Cheesy Mashed Potatoes & Carrots

  • Author: Jodi
  • Prep Time: 10 minutes
  • Cook Time: 50-60 minutes total
  • Total Time: 23 minute
  • Yield: 8 to 10 servings 1x


  • 4 to 5 medium size carrots, peeled and cut into small pieces
  • 4 large russet potatoes, peeled and cut into small chunks
  • 5 tablespoons butter
  • 1/2 teaspoon pepper
  • 1 teaspoon salt
  • 1/4 teaspoon Lawry’s seasoning salt
  • 1/3 to 1/2 cup milk, warmed
  • 1 1/22 cups Grated cheddar cheese


  1. In a large pot, cover the carrots with water. (*Make sure you fill it with enough water so when you add the potatoes they will be covered too.) Bring to a boil and cook carrots until tender (about 15-20 minutes).
  2. Add potatoes to the same pan and continue boiling carrots and potatoes together until potatoes are fork tender (about another 15 to 18 minutes) .
  3. Drain potatoes and carrots in a colander and return to the large pot.

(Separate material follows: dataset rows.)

Simulation summary

PtSTe [F-43m] by PET-OMat-S (machine-learned potential) → E<sub>f</sub> -0.37 eV per atom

Simulation summary

* 10^19.23 cm⁻³ Ga-doped Si–5 at.% Ge grown at a temperature of 900 °C: r2SCAN log10 of the p-type carrier density in 1/cm³ 19.23, log₁₀ of the solute saturation concentration in cm⁻³ 20.17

Calculated properties

copper platinum oxide Cu<sub>2</sub>PtO<sub>5</sub> (#15), (100) facet, O-terminated, with Cu beneath by DFT (r2SCAN) => specific surface energy 0.84 J m-2
Bi2 S2 Se1(010) (#71), Bi2 S2 Se1-terminated, with Bi2 S2 Se1 beneath, from the bulk band edges by hybrid DFT (HSE06) => EA 4.14 eV
As1 O5 P1 (#19), neutral point defect v<sub>As</sub>, As-rich chemical potentials by DFT (r2SCAN) => unrelaxed defect formation energy 13.01 eV, ΔM<sub>net</sub> 1 μB
Y3ONS2 (C2/m), S vacancy, site 4i at 0.22 0 0.15 by hybrid DFT (HSE06) (remark: further charges may be stable) => trap level E<sub>t</sub> − E<sub>v</sub> (2+/1+) 1.56 eV, trap depth E<sub>c</sub> − E<sub>t</sub> (2+/1+) 1.68 eV, trap level E<sub>t</sub> − E<sub>v</sub> (1+/0) 2.51 eV, trap depth E<sub>c</sub> − E<sub>t</sub> (1+/0) 0.73 eV
tin telluride SnTe (#62), (001) facet, Sn-terminated, with Te beneath, from the bulk band edges by r2SCAN+rVV10 => ionization potential (IP) 4.30 eV
tin iodide SnI<sub>2</sub> (#12), (100) facet, terminated by half a layer of Sn, with I beneath by r2SCAN+rVV10 => isotropic surface stress f (tensile positive) 0.1 N/m
ordered Cd<sub>0.5</sub>Zn<sub>0.5</sub>S (#33), point defect v<sub>Cd</sub>, optimal growth conditions for forming the defect by r2SCAN with HSE06 band edges (remark: further charges may be stable) => defect formation energy ΔH<sub>D</sub>,q (q = +4, E<sub>F</sub> = E<sub>V</sub>) 1.35 eV, defect formation energy ΔH<sub>D</sub>,q (q = +2, E<sub>F</sub> = E<sub>V</sub>) 1.17 eV, defect formation energy ΔH<sub>D</sub>,q (q = +1, E<sub>F</sub> = E<sub>V</sub>) 2.07 eV, defect formation energy ΔH<sub>D</sub>,q (q = 0, E<sub>F</sub> = E<sub>V</sub>) 2.59 eV, defect formation energy ΔH<sub>D</sub>,q (q = -1, E<sub>F</sub> = E<sub>V</sub>) 3.27 eV, defect formation energy ΔH<sub>D</sub>,q (q = -2, E<sub>F</sub> = E<sub>V</sub>) 4.47 eV
monoclinic HfO<sub>2</sub>, Lu<sub>Hf</sub>-Si<sub>Hf</sub> pair by hybrid DFT (HSE06) (remark: the host may rearrange around Lu_Hf–Si_Hf(+1)) => pairing energy ((Lu<sub>Hf</sub>–Si<sub>Hf</sub>) (q = +1) from Lu<sub>Hf</sub> (q = 0) + Si<sub>Hf</sub> (q = +1), positive means attraction) 0.61 eV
First-principles data

At the PBEsol level, a neutral Ag-site vacancy (V$_{Ag}$) in Ba$_{3}$MgAg$_{2}$ in P4/mmm, no. 123 (24-atom cell) shows an electronic DOS in a window of about ±0.4 eV centered on the Fermi energy of 0.910 states/eV per atom.
According to MS-B86bl, Co3Si in I4/mmm has an electronic DOS in a window of about ±0.4 eV centered on the Fermi energy of 1.024 states/eV per atom, a spin polarisation in the vicinity of the Fermi level of -48.17 % and a maximum spin magnetic moment on a single atom of 1.461 μ_B.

* Co2O13P4 (P21/m, monoclinic): r2SCAN+U density 3.33 g/cm3, energy relative to competing phases 133 meV atom⁻¹
* MnO(OH) (manganese oxyhydroxide) (Pna21, orthorhombic): r2SCAN+rVV10 density 4.50 g/cm3, energy relative to competing phases 36 meV atom⁻¹, atomisation energy per atom 4.59 eV atom⁻¹ [experiment: MnO(OH) (phase not stated): density 4.14 g/cm³]
* LuBiF6 (P-6): r²SCAN density 7.46 g/cm3, energy relative to competing phases 30 meV atom⁻¹, atomisation energy per atom 4.96 eV atom⁻¹
* K3VO4 (potassium orthovanadate) (Fmm2, orthorhombic), spin-unpolarized: r²SCAN density 2.76 g/cm3, atomisation energy per atom 4.65 eV atom⁻¹
* CdNa4Pt4Sn (C2, monoclinic): r²SCAN density 8.32 g/cm3, atomisation energy per atom 3.47 eV atom⁻¹, DOS at the Fermi level 0.35 per eV per atom
* Li5Mn2BiP2 (I4/mmm): r²SCAN density 4.04 g/cm3, energy relative to competing phases 35 meV atom⁻¹, atomisation energy per atom 3.02 eV atom⁻¹, DOS at the Fermi level 0.11 per eV per atom
* CrCuF6 (P-1, triclinic): HSE density 3.71 g/cm3
* Br5Fe3S2 (Imm2, orthorhombic): r2SCAN+U+rVV10 density 3.46 g/cm3, energy relative to competing phases 236 meV atom⁻¹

Computed values

## amorphous InGaZnO4, O atom (of a hydroxyl; neighbours In at 2.18 Å (which has 5 O), In at 2.23 Å (6 O), In at 2.52 Å (6 O); H at 0.970 Å; 0.97 Å from the defect) at interstitial H (charge +1; as a hydroxyl; nearest metals In at 2.6 Å, In at 2.6 Å, In at 2.8 Å, Ga at 3.3 Å and In at 3.3 Å)
r2SCAN with a full core hole results
remark: such values missed their lab check; a learned potential made the glass
O K-edge onset energy relative to that of the same atom in the defect-free cell: 2.26 eV
defect-induced shift of the same atom's O K-edge absorption centroid: 0.85 eV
Task: estimate the B2GP-PLYP-D3(BJ)//ωB97X-D3(BJ) result for the Ru(CO)2⁺ + I + 2e⁻ channel in electron ionization of gaseous RuI(CO)2 (remark: not checked against measurements).
Answer: thermochemical threshold energy at 0 K 10.49 eV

Mash with a potato masher until mostly mashed (*see tips section). Add butter, pepper, salt and Lawry’s seasoning and continue mashing with the potato masher, adding milk a little at a time until desired consistency is reached. Use a hand mixer and continue mixing on medium speed for just about 30 seconds to get them light and fluffy.  (*You may still have small pieces of carrots, that’s ok!).
  4. If needed, add more salt and pepper to taste.
  5. Spread evenly into a buttered casserole dish/baking pan.
  6. Top with grated cheese. Bake at 350 for 15 to 20 minutes or until cheese is melted and potatoes are completely heated through. Sprinkle with paprika if desired.
  7. Serve immediately. Store in refrigerator once cooled.